Cesnickas mostly volunteers in the kitchen and dining room – serving meals, cleaning up and helping the kitchen staff. His most exciting contribution as a volunteer, though, is when he makes himself the center of laughter at meal times.
Campers and parents alike are startled into giggles when Cesnickas unexpectedly emerges from the kitchen dressed as an old lady. Another day, he might appear as Olaf from Disney’s “Frozen.”
“I wear a different hat for every meal,” he says. “I wear costumes. Some people thought I was a priest at first, so one day, I came out dressed like a priest. I try to give them the best vacation possible. That’s my goal. I try to go above and beyond,” he says.
Although he normally avoids the spotlight, Cesnickas joins in camp skits if it will entertain campers and encourage them to participate.
“It can be a lot of work, but Andy’s equal to the task,” says Katz. “He gets up first thing in the morning, he’s at breakfast and he’s here late in the night. Even in the areas that are more family-based, he comes and participates in it just so he can be involved with the children and the families, whether it’s masquerade night or getting up on stage to do a song with the 6- to 8-year olds.”
Perhaps the best gift of all over the years has been Cesnickas’s ability to recruit other volunteers to Camp Sunshine.
“We need 80 volunteers for each session,” says Katz, who notes that Camp Sunshine has only 15 employees. “Andy is one of our pied pipers – he’s instrumental in getting other volunteers to follow him to camp. He’s a motivator and a mentor for many of them. His energy and his aura gets others up and active.”
One volunteer who Cesnickas inspired used to attend the camp with her family. Alessandra Di Mercurio and her family attended Camp Sunshine year after year because her brother, Fabrizio, now 17, has Fanconi anemia.

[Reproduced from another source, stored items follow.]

Crystal & Case & Theory & Remark & Core-level C 1s binding-energy shift (relative to C bonded to H, 2 C and Hf in gaseous Hf(MeCp)2Me(OMe), 1.42, 1.42 and 2.50 Å from its heavy neighbours) [eV] & Initial-state part of the C 1s shift (relative to C bonded to H, 2 C and Hf in gaseous Hf(MeCp)2Me(OMe), 1.42, 1.42 and 2.50 Å from its heavy neighbours) [eV] & Final-state (screening) part of the C 1s shift (relative to C bonded to H, 2 C and Hf in gaseous Hf(MeCp)2Me(OMe), 1.42, 1.42 and 2.50 Å from its heavy neighbours) [eV] \\
\hline
SiO$_2$(101) (α-cristobalite, single SiOH: 4.9 nm⁻²) & C atom (in C13H17Hf; bonded to H, 2 C and Hf; one of 8 alike) of the adsorbed product of the step O-H* + Hf(MeCp)2Me(OMe) → O-Hf(MeCp)2Me* + MeOH, areal coverage of 0.61 per square nanometer & r2SCAN ΔSCF on r2SCAN+rVV10 geometries & not checked against measurements; the product may have lower forms & 0.26 & 0.78 & -0.52 \\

DFT results

Task: estimate the r2SCAN+rVV10//rev-vdW-DF2 result for the elementary step CH2C(C)C(CH)CH2* + * → CH2C(C)C(C)CH2* + H* on Ru(10-15) (remark: not checked against measurements).
Answer: reaction energy (each species adsorbed separately) -0.49 eV

Task: estimate the RPBE//rev-vdW-DF2 result for Si2H6* → 2 SiH3* on O-precovered Mo(110) (10.7 O/nm²) (1.12 nm² surface supercell) (remark: not checked against measurements; the layer rearranges into a higher form than its reference, and a lower one may exist; an adsorbate has partly split; an adsorbed state may be short-lived; it may split as it lands; the layer has a lower arrangement that the search missed).
Answer: reaction energy (each species adsorbed separately) -1.55 eV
First-principles data

With r²SCAN+rVV10, we obtain for the (112̄) surface of Cu₂CdSiTeSe₃ in Cm, #8 a surface formation energy of 0.56 J m⁻².

With r²SCAN+U, scaled to measurement, we obtain for 6H-RbMgF₃ a Mn²⁺ luminescence energy from r2SCAN+U of 2.12 eV.

With HSE06 hybrid DFT, we obtain for Ag₃PO₄ in P4̄3n, #218 a calculated minimum direct band gap of 1.91 eV, a calculated electronic band gap Eg with SOC included of 1.76 eV, a density of 6.22 g/cm³ and an energy relative to competing phases of 7 meV/atom. In experiments on Ag3PO4 (P-43n), the density is 6.37 g/cm³ (cubic, 298 K).

With r2SCAN meta-GGA, we obtain for BaCuTeF in P4/nmm, #129 a magnetic moment of 0.00 μB per atom.

With RPBE, we obtain for the (211) surface of beta-W-type Nb₃In a H adsorption energy (RPBE) of -0.93 eV, a DFT-RPBE OH adsorption energy of -1.58 eV and a ΔE_H* − ΔE_OH* from RPBE of 0.65 eV.

With r2SCAN meta-GGA, we obtain for Ba₂Zr₃MoF₂₀ in P1, #1 an atomic volume of 15.2 Å3/atom.

Calculations on Th₂Zn₂Te in R3̄m, #166 with r2SCAN meta-GGA yield an atomic volume of 26.0 Å3/atom.

Calculations on the (20-1) surface of Mn9Co4Ga11 in C2/m with r2SCAN meta-GGA (remark: perhaps lowered by a distortion) yield a surface formation energy of 1.27 J m⁻².

Calculations on the nitrogen interstitial in akimotoite (MgSiO₃) in R3̄, #148 with r2SCAN meta-GGA yield a ΔV_rel(N_i) of 14.3 Å3 and a change in the cell's net magnetic moment due to a single nitrogen interstitial of 1 μ_B.

With RPBE, we obtain for the (111) surface of Fe₆Sn₂₃ in Fm3̄m, #225 a H adsorption energy (RPBE) of 0.06 eV, a DFT-RPBE CH₃ adsorption energy of 0.97 eV and a ΔE_H* − ΔE_CH₃* from RPBE of -0.91 eV.

With r²SCAN+rVV10, we obtain for the (0001) surface of MnGe₂Te₄ in R3̄m, #166 a work function of 4.84 eV.

Calculations on NaDyW₂O₈ in P2/c, #13 with HSE06 hybrid DFT (remark: 4f moments left out) yield a magnetic moment of 0.00 μB per atom.

With r²SCAN+rVV10, we obtain for kyawthuite (BiSbO₄) in C2/c, #15 an atomic volume of 12.9 Å3/atom. In experiments on BiSbO4 (C2/c), the volume is 12.86 Å³/atom (293 K, diffraction).

Calculations on La4Se7S in P1 with r²SCAN+D4 yield an atomic volume of 25.6 Å3/atom.

With r2SCAN meta-GGA, we obtain for the (101̄1) surface of SrPd₃In₂ in P6/mmm, #191 a surface formation energy of 1.11 J m⁻².

With r2SCAN meta-GGA, we obtain for beta-CaB₄O₇ a formation energy from the elements of -2.80 eV/atom. In the lab, CaB4O7 (P21/c) shows a formation enthalpy of -798.8 kcal/mol (single crystal, 298 K).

“I have known Andy since I was 5 or 6 years old, and I’m 19 now,” says Di Mercurio. “Every year, he says, ‘You’ve got to volunteer when you turn 18.’ I finally thought maybe it’s time not to be a camper and to experience something from a different angle. I thought it might actually be cool to see what other people get out of it – the people who volunteer.
“This year,” Di Mercurio says, “I got to see camp in the light that they see it in. I got to see how Andy interacts with the other volunteers and the support system he brings to camp.”
Di Mercurio is now studying to become a nurse, a career choice she credits to Camp Sunshine.
As for Cesnickas, he has no plans to stop volunteering a few times a year, despite living more than three hours away from Camp Sunshine. A divorced father of two grown children and four grandchildren, he says “If it weren’t for my grandchildren, I’d probably be up here all summer long. We get paid with love.”